TEXT PROVIDED:
<<<<
To all Phoenix Employees:

Today, Phoenix Corporation and U.S. Bancorp announced that Phoenix will combine
with U.S. Bank. The new company will have more than $100 billion in payment
processing volume in 2001, solidifying our joint position as the third largest
payment processor in the United States.

Together, we will make a great team. Our two authorization and processing
capabilities create an outstanding end-to-end technology solution. Our mutual
commitment to sales and service positions us for even greater growth.

The new Phoenix will become a separate subsidiary of U.S. Bancorp and retain the
Phoenix name. The organization will be led by Edward Grzedzinski, who will
become a vice chairman and report directly to Jerry Grundhofer, president and
chief executive officer of U.S. Bancorp. We are excited about the opportunity to
work together and are committed to this high growth payment services business
for the long-term.

As you may already know, U.S. Bancorp and Firstar Corporation recently merged to
create the 8th largest financial services holding company in the nation. The new
U.S. Bancorp serves more than 10 million customers across 24 states.

A subsidiary of U.S. Bancorp, U.S. Bank is the largest provider of Visa(R)
corporate and purchasing cards in the commercial marketplace and is the leading
provider of purchasing cards to the federal government. Its merchant processing
group serves more than 90,000 businesses and ranks among the top 10 processors
of Visa and Mastercard(R) transactions. Last year alone, U.S. Bank increased
merchant processing volume 16 percent to more than $36 billion and extended its
merchant payment acceptance offerings to include electronic check and gift card
processing.
>>>>
TASK GOAL:
Using the announcement to Phoenix employees, please answer these questions:
1. To whom will Edward Grzedzinski report directly?
2. How many customers does the new U.S. Bancorp serve, and across how many states?
3. By what percentage did U.S. Bank increase its merchant processing volume last year?

INFORMATION PROVIDED:
<<<<
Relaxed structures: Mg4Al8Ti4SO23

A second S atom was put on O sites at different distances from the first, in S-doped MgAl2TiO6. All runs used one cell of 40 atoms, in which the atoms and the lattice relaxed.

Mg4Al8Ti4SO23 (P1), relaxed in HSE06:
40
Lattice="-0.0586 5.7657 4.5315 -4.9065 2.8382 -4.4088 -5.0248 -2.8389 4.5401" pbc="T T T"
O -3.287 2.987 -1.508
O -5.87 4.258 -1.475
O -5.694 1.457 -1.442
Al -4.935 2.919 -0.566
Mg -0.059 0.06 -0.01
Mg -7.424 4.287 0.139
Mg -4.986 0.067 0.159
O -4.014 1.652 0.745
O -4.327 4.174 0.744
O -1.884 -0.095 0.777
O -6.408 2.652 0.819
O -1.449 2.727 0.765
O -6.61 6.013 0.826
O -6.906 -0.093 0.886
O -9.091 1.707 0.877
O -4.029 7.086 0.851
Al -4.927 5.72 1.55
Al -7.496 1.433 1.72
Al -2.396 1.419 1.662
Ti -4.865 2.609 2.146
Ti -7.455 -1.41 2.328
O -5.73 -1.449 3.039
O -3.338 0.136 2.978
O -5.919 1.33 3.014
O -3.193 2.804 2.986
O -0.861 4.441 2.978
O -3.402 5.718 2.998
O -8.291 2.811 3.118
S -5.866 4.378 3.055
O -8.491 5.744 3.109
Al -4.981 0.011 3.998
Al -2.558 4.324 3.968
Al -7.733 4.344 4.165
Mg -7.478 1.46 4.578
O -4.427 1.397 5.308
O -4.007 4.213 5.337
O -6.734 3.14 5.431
>>>>
<<<<
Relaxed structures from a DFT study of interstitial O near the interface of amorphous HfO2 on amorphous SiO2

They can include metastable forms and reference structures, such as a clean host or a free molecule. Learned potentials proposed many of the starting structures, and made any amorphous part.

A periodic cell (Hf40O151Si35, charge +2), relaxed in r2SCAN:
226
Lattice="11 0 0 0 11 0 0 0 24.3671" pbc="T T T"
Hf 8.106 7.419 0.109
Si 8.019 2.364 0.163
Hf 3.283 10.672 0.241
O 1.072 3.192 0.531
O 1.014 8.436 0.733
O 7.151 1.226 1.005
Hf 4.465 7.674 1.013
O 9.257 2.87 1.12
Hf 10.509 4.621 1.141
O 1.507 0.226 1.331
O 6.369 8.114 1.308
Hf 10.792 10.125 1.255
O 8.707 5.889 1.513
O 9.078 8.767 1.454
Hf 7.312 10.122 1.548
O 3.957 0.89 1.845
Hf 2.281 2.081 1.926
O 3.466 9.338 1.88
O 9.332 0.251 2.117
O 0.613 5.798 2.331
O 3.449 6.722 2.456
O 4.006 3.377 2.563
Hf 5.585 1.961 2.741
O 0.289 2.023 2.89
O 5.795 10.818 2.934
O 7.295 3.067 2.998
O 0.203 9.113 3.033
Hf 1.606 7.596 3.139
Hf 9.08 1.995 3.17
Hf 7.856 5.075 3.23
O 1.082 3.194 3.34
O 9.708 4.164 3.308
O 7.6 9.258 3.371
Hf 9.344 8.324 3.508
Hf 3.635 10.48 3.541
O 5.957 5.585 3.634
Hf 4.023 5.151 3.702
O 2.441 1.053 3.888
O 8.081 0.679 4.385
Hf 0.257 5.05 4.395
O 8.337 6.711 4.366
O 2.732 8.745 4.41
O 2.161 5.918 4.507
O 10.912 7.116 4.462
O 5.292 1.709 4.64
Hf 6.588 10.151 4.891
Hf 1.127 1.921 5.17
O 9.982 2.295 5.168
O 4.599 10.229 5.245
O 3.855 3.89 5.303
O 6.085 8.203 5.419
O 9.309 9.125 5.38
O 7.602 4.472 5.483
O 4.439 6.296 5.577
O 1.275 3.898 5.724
>>>>
<<<<
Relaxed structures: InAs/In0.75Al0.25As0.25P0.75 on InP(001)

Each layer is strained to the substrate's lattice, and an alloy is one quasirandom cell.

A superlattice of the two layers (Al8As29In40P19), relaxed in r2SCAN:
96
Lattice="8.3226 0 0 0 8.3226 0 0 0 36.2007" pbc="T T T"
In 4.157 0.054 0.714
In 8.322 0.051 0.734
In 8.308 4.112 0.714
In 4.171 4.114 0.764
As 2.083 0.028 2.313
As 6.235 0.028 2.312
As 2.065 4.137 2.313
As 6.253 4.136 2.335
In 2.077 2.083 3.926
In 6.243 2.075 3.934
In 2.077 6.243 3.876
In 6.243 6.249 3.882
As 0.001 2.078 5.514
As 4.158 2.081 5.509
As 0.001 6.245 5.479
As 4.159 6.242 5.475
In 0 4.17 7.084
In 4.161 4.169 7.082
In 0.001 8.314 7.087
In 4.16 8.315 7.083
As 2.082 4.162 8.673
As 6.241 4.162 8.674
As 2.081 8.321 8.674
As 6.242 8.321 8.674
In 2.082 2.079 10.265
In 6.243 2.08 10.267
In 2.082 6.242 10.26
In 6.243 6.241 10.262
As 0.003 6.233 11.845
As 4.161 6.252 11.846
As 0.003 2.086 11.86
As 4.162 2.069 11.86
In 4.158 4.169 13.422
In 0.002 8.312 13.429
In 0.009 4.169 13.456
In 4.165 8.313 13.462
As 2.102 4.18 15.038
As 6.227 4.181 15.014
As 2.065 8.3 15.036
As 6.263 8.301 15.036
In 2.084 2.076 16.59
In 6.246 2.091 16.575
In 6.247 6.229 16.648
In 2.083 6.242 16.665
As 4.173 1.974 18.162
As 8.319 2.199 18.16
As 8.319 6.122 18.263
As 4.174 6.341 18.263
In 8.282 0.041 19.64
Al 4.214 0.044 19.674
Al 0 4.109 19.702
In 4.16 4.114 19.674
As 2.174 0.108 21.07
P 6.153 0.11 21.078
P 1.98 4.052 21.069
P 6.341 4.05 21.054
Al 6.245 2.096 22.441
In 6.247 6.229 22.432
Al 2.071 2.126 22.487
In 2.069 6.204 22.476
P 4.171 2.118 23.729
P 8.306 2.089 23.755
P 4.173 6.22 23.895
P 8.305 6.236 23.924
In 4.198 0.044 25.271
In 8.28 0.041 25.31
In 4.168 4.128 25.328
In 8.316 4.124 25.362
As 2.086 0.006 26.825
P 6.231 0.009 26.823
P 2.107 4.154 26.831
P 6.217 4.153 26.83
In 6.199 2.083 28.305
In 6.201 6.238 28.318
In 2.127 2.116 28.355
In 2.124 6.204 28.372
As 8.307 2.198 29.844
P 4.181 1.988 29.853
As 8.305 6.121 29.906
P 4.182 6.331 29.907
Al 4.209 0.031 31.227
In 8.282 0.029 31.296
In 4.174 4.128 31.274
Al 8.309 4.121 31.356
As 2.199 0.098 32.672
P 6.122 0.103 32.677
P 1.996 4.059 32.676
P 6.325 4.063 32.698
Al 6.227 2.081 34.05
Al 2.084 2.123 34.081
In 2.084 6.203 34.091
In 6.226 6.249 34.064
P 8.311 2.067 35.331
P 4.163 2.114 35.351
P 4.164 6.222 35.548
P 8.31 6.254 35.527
>>>>
SOLUTION TO THIS EXERCISE:
1. Jerry Grundhofer, president and chief executive officer of U.S. Bancorp.
2. More than 10 million customers across 24 states.
3. 16 percent.